What made you choose your research field?
I was wondering how come modern mathematicians do not seem to discover as many theorems as the older mathematicians seem to have done. Have we reached some kind of saturation limit where all commonly needed mathematics has already been discovered or is it just that the standard common textbooks do not get updated with the newly discovered theorems ? Are mathematicians of our generation only left with research topics in super specialized sub-fields ? I am wondering what made you choose your research field, what's so beautiful about it ? I understand that this may be a little personal question and i do not mean to intrude on your privacy. I guess if you could just shed light on the field you are familiar with and why u would or would n't recommend me to conduct research in it then i'd be great full to you. This would help me make an informed decision about picking a field.
PS:I know "commonly needed mathematics" is subjective to interpretation but i was thinking of defining that as anything one is taught in an undergraduate level.
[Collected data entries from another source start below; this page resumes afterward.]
* BP (boron phosphide) (#166): LDA formation energy from the elements -0.35 eV atom⁻¹ [observed: BP (cubic, F-43m): formation enthalpy = -29 kcal/mol (295 K, from violet phosphorus)]
* CaMgAsI (#166): r2SCAN+D3(BJ) formation energy from the elements -1.51 eV atom⁻¹
* Ti3IrRh2 (P4/mmm): PBEsol formation energy from the elements -0.78 eV atom⁻¹
* HfPt3B (Pm-3m): PBEsol formation energy from the elements -0.43 eV atom⁻¹
* Mg4GeTe3S2 (#8): MACE-MPA-0 (machine-learned potential) formation energy from the elements -0.83 eV atom⁻¹
* Sr2MgAs2 (#36): LDA formation energy from the elements -1.20 eV atom⁻¹
* LaAu2InO4 (#164): r2SCAN+D3(BJ)-ATM formation energy from the elements -1.67 eV atom⁻¹
* Cr8MgGa (P-1): SCAN (remark: doubtful: it includes the strain energy of another functional's geometry) formation energy from the elements 0.15 eV atom⁻¹
* Cu2InGaO4 (#12): r2SCAN formation energy from the elements -1.42 eV atom⁻¹
* InAl4P3As2 (#119): r2SCAN+SOC formation energy from the elements -0.63 eV atom⁻¹
* Mg2SeTe (#166): LAK (remark: doubtful: it includes the strain energy of another functional's geometry) formation energy from the elements -1.01 eV atom⁻¹
* CaPbSn2Te4 (#10): HSE06 (remark: doubtful: it includes the strain energy of another functional's geometry) formation energy from the elements -0.69 eV atom⁻¹
* In6N5As (#157): PBEsol formation energy from the elements 0.04 eV atom⁻¹
* Sc6Tl2InS3 (#12): LDA (remark: doubtful: it includes the strain energy of another functional's geometry) formation energy from the elements -1.30 eV atom⁻¹
* AlPbO3 (P-31m): vdW-DF-cx (remark: doubtful: it includes the strain energy of another functional's geometry) formation energy from the elements -2.03 eV atom⁻¹
* NiCo2SiGe (P-6m2): r2SCAN formation energy from the elements -0.14 eV atom⁻¹
* Ga3AlAs2Sb2 (#160): r2SCAN formation energy from the elements -0.32 eV atom⁻¹
* K2BaCdBiSb (#24): HSE06 formation energy from the elements -0.60 eV atom⁻¹
* SiGe3S4Se4 (#1): LDA formation energy from the elements -0.35 eV atom⁻¹
* BaIn2H2 (#164): HSE06 formation energy from the elements -0.43 eV atom⁻¹
* InSbSe3 (#11): r2SCAN+D3(BJ) formation energy from the elements -0.49 eV atom⁻¹
* TaTiWSi6 (Fmm2): HSE06 (remark: doubtful: it includes the strain energy of another functional's geometry) formation energy from the elements -0.41 eV atom⁻¹
* CaMgIn2 (#225): PET-OMAD-S (machine-learned potential) formation energy from the elements -0.34 eV atom⁻¹
* Ni4SeTe3 (#160): LDA (remark: doubtful: it includes the strain energy of another functional's geometry) formation energy from the elements -0.09 eV atom⁻¹
* BaCa2Pb3S6 (#12): MS0 (remark: doubtful: it includes the strain energy of another functional's geometry) formation energy from the elements -1.39 eV atom⁻¹
* HfZr3CN3 (Pm-3m): BEEF-vdW formation energy from the elements -1.53 eV atom⁻¹
* LaMnBiO6 (#149): MS0 (remark: not the ground state) formation energy from the elements -2.15 eV atom⁻¹
* Sr2Bi3 (#71): PBEsol formation energy from the elements -0.74 eV atom⁻¹
* HfZr2Ru3 (#123): r2SCAN formation energy from the elements -0.77 eV atom⁻¹
* K2AgOBr (P4/mmm): MACE-MPA-0 (machine-learned potential) formation energy from the elements -1.24 eV atom⁻¹
* BaPtCdSn2 (#44): optB88-vdW formation energy from the elements -0.55 eV atom⁻¹
* P8Se3S (#8): rVV10 formation energy from the elements -0.01 eV atom⁻¹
First-principles data

- MnCoIn [I4mm]: GGA-PBEsol volume 14.5 Å³ per atom
- TiCoCu [No. 107], +0.8% biaxial strain in the (001) plane: EAM (force field) (remark: doubtful: it relaxed to a cell whose proportions differ from the given one's by over 8%) energy relative to the unstrained cell 0.372 meV/atom, mean in-plane stress, positive in tension 0.568 GPa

{"compound": "HS", "space_group": "Fm-3m", "method": "r²SCAN+rVV10", "average volume per atom [Å^3/atom]": 9.6}
{"compound": "Ca₂MgNiO₆", "space_group": "P4/mmm, no. 123", "method": "PET-OMat-S (machine-learned potential)", "average volume per atom [Å^3/atom]": 11.6}
{"compound": "Sc₂YN₃", "space_group": "C2/m, no. 12", "method": "LAK", "average volume per atom [Å^3/atom]": 12.8}
{"compound": "LiLaRu₂O₆", "space_group": "Imm2, no. 44", "method": "MACE-MPA-0 (machine-learned potential)", "average volume per atom [Å^3/atom]": 11.7}
{"compound": "Ga2AlN3", "space_group": "P3m1", "method": "DFT-r2SCAN", "average volume per atom [Å^3/atom]": 11.1}
{"compound": "ordered Si₀.₅Sn₀.₅", "space_group": "R3m, no. 160", "method": "SevenNet-0 (machine-learned potential)", "average volume per atom [Å^3/atom]": 27.7}
{"compound": "GaN", "system": "uniaxial strain ∥ [11̄00]: -1.2%", "method": "DFT-PBEsol", "average volume per atom [Å^3/atom]": 11.3, "measured": "unstrained GaN (P63mc): volume = 11.52 Å³/atom (diffraction)"}
{"compound": "HfSi₂O₆", "space_group": "C222, no. 21", "method": "PET-OMAD-S (machine-learned potential)", "average volume per atom [Å^3/atom]": 16.9}
{"compound": "T2-MgAl₂C₂", "space_group": "P3̄m1, no. 164", "method": "DFT-PBE", "average volume per atom [Å^3/atom]": 11.6, "measured": "volume = 11.49 Å³/atom (298 K, diffraction)"}
{"compound": "high-temperature clinoenstatite (MgSiO₃)", "space_group": "C2/c, no. 15", "method": "DFT-PBE", "average volume per atom [Å^3/atom]": 11.1, "measured": "MgSiO3 (Pbca): volume = 10.42 Å³/atom (diffraction)"}
{"compound": "HfGeO₄", "space_group": "P4̄m2, no. 115", "method": "AM05", "average volume per atom [Å^3/atom]": 10.4, "measured": "HfGeO4 (I41/a): volume = 10.34 Å³/atom (diffraction)"}
{"compound": "CuBeN", "space_group": "P2₁/c, no. 14", "method": "DFT-PBEsol", "average volume per atom [Å^3/atom]": 9.9}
PtNb (P2/m, #10) / PET-OMat-S (machine-learned potential) (remark: without LO-TO splitting) / highest phonon wavenumber at q = 0 (without LO–TO splitting) 219 cm^-1
Zn3AuPd2 (P4/mmm, #123) / PET-OMAD-S (machine-learned potential) / formation energy per atom -0.47 eV/atom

{"formula": "CMn2N3", "sg": "R-3m, rhombohedral", "xc": "r2SCAN", "magnetic moment [Bohr magnetons per atom]": 0.00}
{"formula": "CsGaCl4", "sg": "P-421c", "xc": "PBE", "magnetic moment [Bohr magnetons per atom]": 0.00}
{"formula": "Na3TaS4", "sg": "P-43n", "xc": "r²SCAN+rVV10", "magnetic moment [Bohr magnetons per atom]": 0.00}
{"formula": "S13Sn3", "sg": "P2_1/m, monoclinic", "xc": "r²SCAN+rVV10", "magnetic moment [Bohr magnetons per atom]": 0.00}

DFT results

## rock salt SnTe, neutral Te vacancy, 32-atom cell
r2SCAN results
theoretical widest DOS gap near the Fermi level E_F: 0.362 eV
theoretical highest occupied to lowest unoccupied eigenvalue gap: 0.362 eV
measured: undoped SnTe (NaCl type, Fm-3m): band gap = 0.18 eV (at L)

## Mg2ZnO3 (space group P-3m1), Ga substituting for Zn, 1 in 4
r2SCAN+rVV10 results
theoretical widest DOS gap near the Fermi level E_F: 3.200 eV
theoretical highest occupied to lowest unoccupied eigenvalue gap: 0.000 eV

compound  space group  case  method  electron work function [eV]
intermetallic La8AuZn2  No. 12  (110) surface plane, film 10.0 angstroms in thickness  mBEEF  2.8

Computed values

hybrid DFT (HSE06) predicts that a Si dangling bond (backed by two O and one Si) near the interface of SiO2 on Si(001) (model 2) (0.9 Å into the amorphous SiO2 from interface 1, total charge 0, reaction: Si• + HF → Si-F + H) (remark: one path at one site in one model; the released atom ends up bonded, not free; an end point may not be fully relaxed; the path dips below its start; not checked against measurements) has an energy of the initial state relative to the neutral dangling bond alone and HF in the gas of -0.15 eV.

{"formula": "Mg3Cd2Se5", "sg": "I-4m2", "xc": "r2SCAN+rVV10", "magnetic moment [Bohr magnetons per atom]": 0.00}
{"formula": "Ag2SiS3", "sg": "P2_1/c", "xc": "r2SCAN+D4", "magnetic moment [Bohr magnetons per atom]": 0.00}
{"formula": "BaCdAsF", "sg": "P4/nmm", "xc": "r²SCAN", "magnetic moment [Bohr magnetons per atom]": 0.00}
{"formula": "Hg5SeS4", "sg": "R3m", "xc": "r2SCAN+rVV10", "magnetic moment [Bohr magnetons per atom]": 0.00}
Calculated properties

Crystal	Space group	Case	Functional	Average distance from each atom to its closest neighbor [angstrom]	⟨d_NN⟩ (Ag site, 6-fold coordination) [angstrom]
AgSbO2	C2/c	on the lattice of NaSbO2	DFT-r2SCAN	2.066	2.596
DFT results

Task: estimate the r²SCAN+SOC result for a titanium atom occupying an yttrium lattice site in tetragonal Y2ScTe2 (space group #127) (substitution level 1/12).
Answer: substitution energy E_sub 1.7 eV

Q: What does PET-OMat-S (machine-learned potential) give for a cadmium atom occupying a calcium lattice site in tetragonal Ca2MnPd3As4 (space group #115) (substitution level 1/8)?
A: The substitution energy E_sub is 2.7 eV.

Task: estimate the r²SCAN+D3(BJ)-ATM result for Ga substituting for In (6-fold site) in Ba2In2O5 (space group Ima2) (1 in 8).
Answer: substitution energy E_sub -0.2 eV

Q: What does GGA-PBEsol give for a tantalum atom occupying a zirconium lattice site (site 2 of 2) in hexagonal Zr4AuC2As (space group #187) (substitution level 1/16)?
A: The substitution energy E_sub is 0.6 eV.

Task: estimate the PET-OMat-S (machine-learned potential) result for a hafnium atom occupying a zirconium lattice site (6-fold site) in trigonal ZrWC2 (space group #143) (substitution level 1/9).
Answer: substitution energy E_sub -0.1 eV

Q: What does DFT-LDA give for Te substituting for S (site 1 of 3) in Y3CuSiS7 (space group P63) (1 in 28) (remark: doubtful: it includes the strain energy of another functional's geometry)?
A: The substitution energy E_sub is 2.0 eV.

Task: estimate the r²SCAN result for Sn substituting for In in La2Ag4InGa3 (space group P-4m2) (1 in 4).
Answer: substitution energy E_sub -0.1 eV

Q: What does HSE give for Cu substituting for Pt in Ca3PtZn3 (space group P-1) (1 in 4) (remark: doubtful: it includes the strain energy of another functional's geometry)?
A: The substitution energy E_sub is 2.0 eV.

Edit: As per the request my educational level is i have a bachelor's degree in computer science, a graduate diploma in mathematics. I am currently a honours student and would be starting a PHD next year. I have taken mostly non-rigrous undergrad level math courses, mostly because that's all the uni was offering at the time. These courses were on financial maths, Dynamics, ODEs, Mathematical modelling with multiple ODEs, linear algebra, basic Probability, Statistcial modelling, statistical inference, vector calculus, Time series. Out of rigrous fields i have only self studied basic abstract algebra and some basic mathematical analysis. I guess i am in mathematical infancy and being made to choose which seems very scary.
Solution 1:
I began graduate school wanting to be an analyst. My first year I did the standard introductory algebra, analysis, and topology sequences. In the second semester, the algebra course did a lot of module theory and homological/categorical things, and I was hooked. I work mainly in module theory because I find it interesting seeing what does and doesn't generalize from vector spaces and Abelian groups, and what I can learn about rings from modules. I enjoy what I do. I'm not at a research university so I don't have to worry if my work isn't fashionable or high-powered. I do it for me, in my own time. I didn't get in the business to get rich, or famous, but to pursue what I consider some beautiful ideas, and maybe make a contribution here or there. It's been a good ride so far.
I think mathematics is always establishing new results. In my experience, the basic graduate texts provide an introduction to the various fields. For the most part, you won't find in them the advanced results you need to do serious research. That's where advanced texts, papers, etc. become very valuable.
Solution 2:
I agree with Martin's assessment. I seems that most of the "low hanging fruit" has been picked. It is rare to come across a recent result that is both accessible and important (in areas like "Euclidean geometry", "highschool algebra", or "freshmen calculus" etc.). This isn't too surprising given that the areas which are presented to the population as a whole (i.e. non-math majors) have been studied for hundreds of years and thus contain mostly very old results.
Counter-examples to the idea "everything useful is old": Consider fields like numerical analysis and algorithmics (i.e. fields related to computation). Many algorithms and numerical techniques are decades not centuries old. Another good counter-example is statistics. Many statistical methods are relatively "new".
There is certainly another component of inertia. It does take a long time for new results to filter on down from research level mathematics to grad school to undergrad etc. For example, it's taken a couple hundred years for calculus to find its way into most (US) highschools. I imagine over time we'll see more and more statistics show up secondary education.
Is the current generation somehow doomed to studying obscure subfields whose results have limited reach? No. It's only a matter of time some new field emerges with immediate astounding applications. I can't tell you what that might be. I imagine such a field will appear quickly without much warning.
To answer your other (rather) different question: "How did I choose my subfield and what is beautiful about it?" My subfield is the representation theory of infinite dimensional Lie algebras and vertex operator algebras. Like many other mathematicians I think many random factors played into my choice. I very nearly went into algebraic topology, but while I was trying to decide on topology or algebra, the adviser I had in mind for topology took on another student. Thinking he would be too busy to work with me, I decided on Lie algebras. Although I was already drawn to this area. Lie theory is filled with beautiful connections to all sorts of different areas of math. A Lie group has a group structure and a manifold structure, so in studying Lie groups you get to play with group theory and manifold theory (so essentially modern algebra, differential equations, analysis, geometry -- all rolled up into one area). There also was something very alluring about Lie algebras. They're non-associative and at first quite mysterious. Then after getting to know them better -- they're everywhere! I also loved the connection between infinite dimensional Lie algebras and string theory. This leads to vertex operator algebras which then lead back into sporadic groups and all other manner of interesting (seemly disconnected) mathematics. So I guess in the end it was the connections (often quite surprising connections) to other areas of mathematics which drew me to this area.